And speaking of hoping, I hope that I got everyone’s comments correct, please complain loudly if I didn’t.

How to Set Up the new GA Site Search

Saturday, November 3rd, 2007

Yesterday, GA made one of their new features, Site Search analysis, available to everyone with a GA account. I started to set it up for my customers, and realized that I didn’t know what choices to make. (They give you choices, but don’t tell you the implications.)

So I did some testing, and here is what I found.

First, you’ll find the abilities to set up Search under the edit Profile settings:

Site Search Edit

Click the Edit and you’ll get this search setup:sitesearch.jpg

Look to the bottom of the page to find it — most of the options will only appear after you click on the “Do Track Site Search” radio button.

Now, you have to find your query parameters. Go to your website and do a search. Look up into the URL address bar, find where your search term is, and what query parameter goes with it. For example, you might have typed in gifts — and your search term might look like this in the url: &word= gifts. Or maybe it looks like this, &search=gifts. In the first case, your query param is word, and in the second, it is search. No matter, just put that value into the Query Parameter (required) box.
startpages.jpg

But what if you have two on site searches? For example, our site has a regular search and a blog search. In that case, you can put your query parameters in with a comma, like this: word,search. However, the new search doesn’t seem to know how to separate them. You’ll get all the search terms from both, but they’ll be in one long list. You can disaggregate them yourself by working with the Start Pages Report (see it on the left, under the Site Search, which you can find in the Content Reports.) Or your can set up a new profile for the second search.

Now you have to decide, should you strip your query parameters out of GA?I did two profiles last night, one with and one without query params stripped out. I found that stripping out the query parameters here is like stripping them out in the Main Profile Settings (go look at that top screen shot in this post - see how you have the chance to Exclude Query Parameters?) This does a few things for you:

    1. It aggregates all your URIs (so that you don’t have to look at a million pageviews)
    2. It thereby reduces the number of unique pageviews (because www.mysite.com?search=Robbin is a different pageview from www.mysite.com?search=LunaMetrics). This makes it less likely that you will go over GA’s pageview limit and just get the dreaded (other) in your top content
    3. It enables you to take the query parameters out here without messing up your search. This is golden!

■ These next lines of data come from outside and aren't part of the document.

H2O/β-Si3N4(10-10) adsorption system with site densities of 4.5 per nm² for NH2 and 4.5 per nm² for NH, coverage 0.76 per nm², intact / ωB97M-V//r2SCAN+rVV10 (remark: not checked against measurements) / adsorption energy, defined as E(adsorbate/surface) − E(surface) − E(free adsorbate): -0.54 eV
HCOOH on Si(111) whose top Si atoms each carry one CH3, coverage 0.87 per nm², intact / RPBE-D3//r2SCAN+rVV10 (remark: not checked against measurements) / adsorption energy, defined as E(adsorbate/surface) − E(surface) − E(free adsorbate): -0.20 eV
NiCp2 adsorbed on bare RuAl(110), coverage 1.00 per nm², intact / r2SCAN+rVV10 (remark: this method missed its lab check; partly dissociated, with a bond stretched by over 18%) / adsorption energy, defined as E(adsorbate/surface) − E(surface) − E(free adsorbate): -3.17 eV
adsorbed HCl on CH3-terminated amorphous SiO2, with 4.1 CH3 per nm² bonded to surface Si, coverage 0.69 per nm², intact / CCSD(T)-corrected RPA+rSE//r2SCAN+rVV10 (remark: not checked against measurements; one small patch, and a learned potential made the glass) / adsorption energy, defined as E(adsorbate/surface) − E(surface) − E(free adsorbate): -0.33 eV
atomic H adsorbed on InP(100)-(2×2), ending in P dimers with one H each, coverage 0.72 per nm² / HSE06-D3//r2SCAN+rVV10 (remark: not checked against measurements; the program warned about an electronic state; a self-trapped state could be lower; the gap nearly closes, so it's sensitive to the cell and method) / adsorption energy, defined as E(adsorbate/surface) − E(surface) − E(free adsorbate): -1.46 eV / adsorption energy per half H2 molecule consumed, free H2 as reference: 0.80 eV
adsorbed atomic Br on the Si termination of C54-TiSi2(111) with Si preadsorbed at 17.6 atoms nm⁻², 1.36 nm² cell / rev-vdW-DF2 (remark: this method missed its lab check on clean surfaces; the surface itself rearranges; the layer rearranges into a lower form than its reference; the layer has a lower arrangement that the search missed; the search may have missed a lower arrangement of the layer) / energy of adsorption (negative = exothermic): -3.41 eV / E_ads − E_ads(clean surface), positive if weaker: -0.54 eV
O2 adsorbed on 4H-SiC(0001), with one OH on each top Si atom, coverage 1.02 per nm², intact / ωB97M-V//r2SCAN+rVV10 (remark: not checked against measurements; an idealized termination) / adsorption energy, defined as E(adsorbate/surface) − E(surface) − E(free adsorbate): -0.12 eV
InCp adsorbed on hydroxylated wurtzite ZnO(0001), with 5.6 bridging OH per nm², coverage 0.92 per nm², intact / rev-vdW-DF2//r2SCAN+rVV10 (remark: not checked against measurements; partly dissociated, with a bond stretched by over 18%; the slab has an unscreened polarization field; a bond of the surface opens) / adsorption energy, defined as E(adsorbate/surface) − E(surface) − E(free adsorbate): -1.14 eV
TiI3 on N/Ti-terminated TiN(100) / r2SCAN+rVV10//rev-vdW-DF2 (remark: the same calculation in rev-vdW-DF2 missed its lab check) / energy of adsorption (negative = exothermic): -3.85 eV / formation energy relative to Ti(s), HI(g) and H2(g): -6.68 eV
H2 adsorbed on amorphous Al2O3 with 7.2 OH per nm², coverage 0.90 per nm², intact / rev-vdW-DF2//r2SCAN+rVV10 (remark: not checked against measurements; one small patch, and a learned potential made the glass; the surface is metastable, as it has a lower form) / adsorption energy, defined as E(adsorbate/surface) − E(surface) − E(free adsorbate): -0.10 eV
HF adsorbed on a freestanding MoS2 monolayer with one S vacancy per 16 top-layer S sites, coverage 0.72 per nm², intact / HSE06-D3//r2SCAN+rVV10 (remark: not checked against measurements) / adsorption energy, defined as E(adsorbate/surface) − E(surface) − E(free adsorbate): -0.22 eV
H2O adsorbed on bare bixbyite In2O3(111), coverage 0.56 per nm², intact / rev-vdW-DF2//r2SCAN+rVV10 / adsorption energy, defined as E(adsorbate/surface) − E(surface) − E(free adsorbate): -0.83 eV
RhCl(PF3)2 adsorbed on Rh(111) precovered with 12.7 H per nm², 1.57 nm² cell / RPBE//rev-vdW-DF2 (remark: the same calculation in rev-vdW-DF2 missed its lab check on clean surfaces) / energy of adsorption (negative = exothermic): -1.17 eV
H2O2 adsorbed on fluorinated monoclinic HfO2(-111), with 18.3 F per nm², coverage 0.76 per nm², intact / rev-vdW-DF2//r2SCAN+rVV10 (remark: not checked against measurements; the surface is metastable, as it has a lower form; a bond of the surface opens) / adsorption energy, defined as E(adsorbate/surface) − E(surface) − E(free adsorbate): -0.88 eV
RuCp2 adsorbed on Co(0001), with a full layer of H in fcc hollows, coverage 1.19 per nm², intact / rev-vdW-DF2 (remark: not checked against measurements) / adsorption energy, defined as E(adsorbate/surface) − E(surface) − E(free adsorbate): -0.50 eV
CF2 on amorphous Si2N2O with 1.7 NH2/nm², 3.4 OH/nm² and 3.4 NH/nm², coverage 0.85 per nm², intact / RPBE-D3//r2SCAN+rVV10 (remark: not checked against measurements; one small patch, and a learned potential made the glass; the surface is metastable, as it has a lower form; at best metastable, as a reacted form is lower in r2SCAN+rVV10) / adsorption energy, defined as E(adsorbate/surface) − E(surface) − E(free adsorbate): -0.61 eV
CH3 on Mo(110) / optB88-vdW//rev-vdW-DF2 (remark: the same calculation in rev-vdW-DF2 missed its lab check) / energy of adsorption (negative = exothermic): -2.58 eV / E_f (vs. CH4(g), H2(g)): -0.16 eV
hydroxylated monoclinic ZrO2(-111) (4.5 bridging OH per nm²) with adsorbed SiH3(NiPr2), coverage 0.75 per nm², intact / RPBE-D3//r2SCAN+rVV10 (remark: not checked against measurements; a bond of the surface opens) / adsorption energy, defined as E(adsorbate/surface) − E(surface) − E(free adsorbate): -0.94 eV
OH adsorbed on bare GaAs(110), coverage 0.74 per nm², intact / rev-vdW-DF2//r2SCAN+rVV10 (remark: the same calculation in r2SCAN+rVV10 missed its lab check) / adsorption energy, defined as E(adsorbate/surface) − E(surface) − E(free adsorbate): -2.69 eV
TiF4 adsorbed on bare NiAl(110), coverage 1.08 per nm², intact / rev-vdW-DF2 (remark: the same calculation in r2SCAN+rVV10 missed its lab check) / adsorption energy, defined as E(adsorbate/surface) − E(surface) − E(free adsorbate): -1.20 eV
Hacac adsorbed on Si-terminated PtSi(011) (axes b < a < c), Hacac: acetylacetone (enol) / RPBE//rev-vdW-DF2 (remark: the same calculation in rev-vdW-DF2 missed its lab check) / energy of adsorption (negative = exothermic): -0.76 eV / energy of formation from CH4(g), H2O(g) and H2(g): 5.35 eV
H2 adsorbed on Ru(0001) precovered with 2.5 chd per nm², 1.59 nm² cell, chd: 1,3-cyclohexadiene / optB88-vdW//rev-vdW-DF2 (remark: the same calculation in rev-vdW-DF2 missed its lab check on clean surfaces; an adsorbed state may be short-lived) / energy of adsorption (negative = exothermic): -0.19 eV
AlBrI2 on Al-terminated Al3Ti(110) / RPBE//rev-vdW-DF2 (remark: the same calculation in rev-vdW-DF2 missed its lab check) / energy of adsorption (negative = exothermic): -1.34 eV / E_f (vs. Al(s), HBr(g), HI(g), H2(g)): -4.09 eV
atomic Cl adsorbed on W(110) / RPBE//rev-vdW-DF2 (remark: the same calculation in rev-vdW-DF2 missed its lab check) / energy of adsorption (negative = exothermic): -3.68 eV / E_f (vs. HCl(g), H2(g)): -1.48 eV
Al(CH3CH(CH2)CH3)2(dmap) adsorbed on Al-terminated θ-CuAl2(001), dmap: 1-dimethylamino-2-propoxide / RPBE//rev-vdW-DF2 (remark: the same calculation in rev-vdW-DF2 missed its lab check) / energy of adsorption (negative = exothermic): 0.23 eV / energy of formation from Al(s), CH4(g), H2O(g), NH3(g) and H2(g): 11.17 eV
HF over fluorinated β-Ga2O3(010) bearing F at 2.9 nm⁻² in terminal and 8.7 nm⁻² in bridging sites, coverage 0.73 per nm², intact / RPA@PBEsol//r2SCAN+rVV10 (remark: not checked against measurements; the surface is metastable, as it has a lower form) / adsorption energy, defined as E(adsorbate/surface) − E(surface) − E(free adsorbate): -1.11 eV
iPrOH adsorbed on a free sheet of graphene, coverage 0.77 per nm², intact / r2SCAN+rVV10 / adsorption energy, defined as E(adsorbate/surface) − E(surface) − E(free adsorbate): -0.32 eV
atomic O adsorbed on fluorinated anatase TiO2(001), with 4.7 terminal F per nm², coverage 0.78 per nm² / ωB97M-V//r2SCAN+rVV10 (remark: not checked against measurements; the real surface's reconstruction is left out) / adsorption energy, defined as E(adsorbate/surface) − E(surface) − E(free adsorbate): -1.82 eV / adsorption energy per half O2 molecule consumed, free O2 as reference: 0.86 eV
Al(CH2CHCH2)(C2H5)2 on Al/Rh-terminated RhAl(110) / RPBE//rev-vdW-DF2 (remark: the same calculation in rev-vdW-DF2 missed its lab check) / energy of adsorption (negative = exothermic): -0.56 eV / formation energy relative to Al(s), CH4(g) and H2(g): 6.38 eV
aniline adsorbed on bare bixbyite Y2O3(111), coverage 0.52 per nm², intact / HSE06-D3//r2SCAN+rVV10 / adsorption energy, defined as E(adsorbate/surface) − E(surface) − E(free adsorbate): -1.92 eV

One of the problems we always encounter is deleting query parameters and breaking our analytics. This is usually about breaking our goals, if, say, one goal is only distinguished from another with a query parameter. By taking them out here, you still achieve the first two points, above, without breaking your searchalytics.

Ok, now you are done with search terms, but not with all the other junk in your search uri. Maybe that’s all you have (for example, our wordpress search just has a search term in it), but you often will have lots of other stuff. The site I did the testing on had a little search box, and below it, allowed you to search by drop down topic, by country, and by kind of material (book, white paper, etc.) Each of those is a category. First, I did a few pretend searches to find out how those things show up in the URI. Then, I used the bottom half of the new search setup, where it asks, Do you use categories for site search? I changed the radio button to YES, and then entered each one, followed by a comma. Again, I stripped out my parameters. (I compared the two profiles that I set up, and noticed that, as would be expected, only the parameters I specified got stripped out.) Again, I noticed that GA doesn’t disaggregate the categories, so if they all come through as a number (the way mine did), you have to create a system (three digit number from one kind of category, two digit numbers from another), put them in different profiles, or perhaps the easiest, just use a filter to rewrite them. And then you’ll know what category they came from.

Before you are done, go on over to Justin’s blog, and read about Search Implementation. He talks about two interesting topics, how to do the search when you don’t have a query parameter, and what to do when you have multiple searches that are really the same thing, such as misspellings.

How do you optimize a low-traffic site?

Tuesday, October 23rd, 2007

This was the question that someone asked on the Yahoo WA Forum today. “I work with B2B sites that have 2-5K visits a month,” the writer commented. A lot of things I learned at the eMetrics summit won’t work for me, he worried. In particular, he commented on multivariate testing, and how much easier that is for a site with a lot of traffic.

So is he right? Are those techniques mostly for large sites?

I think that split and MVT is harder for small sites, but not impossible. And let’s not assume that the game ends there, either.

So, let’s say that your site gets 5000 visits/month, and 20% of those people touch the page you want to test (e.g. the home page). So that’s 1000 visits/month, or 33 visits/day. If the conversion rate on the page is 2% and you are looking for/hoping for an increase to 2.5%, i.e. a 25% increase in your conversion rate, you can run four combinations and complete your test in a month. (If you want to check my math, go use my favorite tool, the Website Optimizer Calculator. ) Four combinations can be 2×2 or 1×4. Or, in real-people-speak, that would be two elements, like a headline and a photo, with a control and variation that you want to test for each of them. Or that could be one element, like a piece of copy, with a control and three variations you are testing. Either way, it is four combinations.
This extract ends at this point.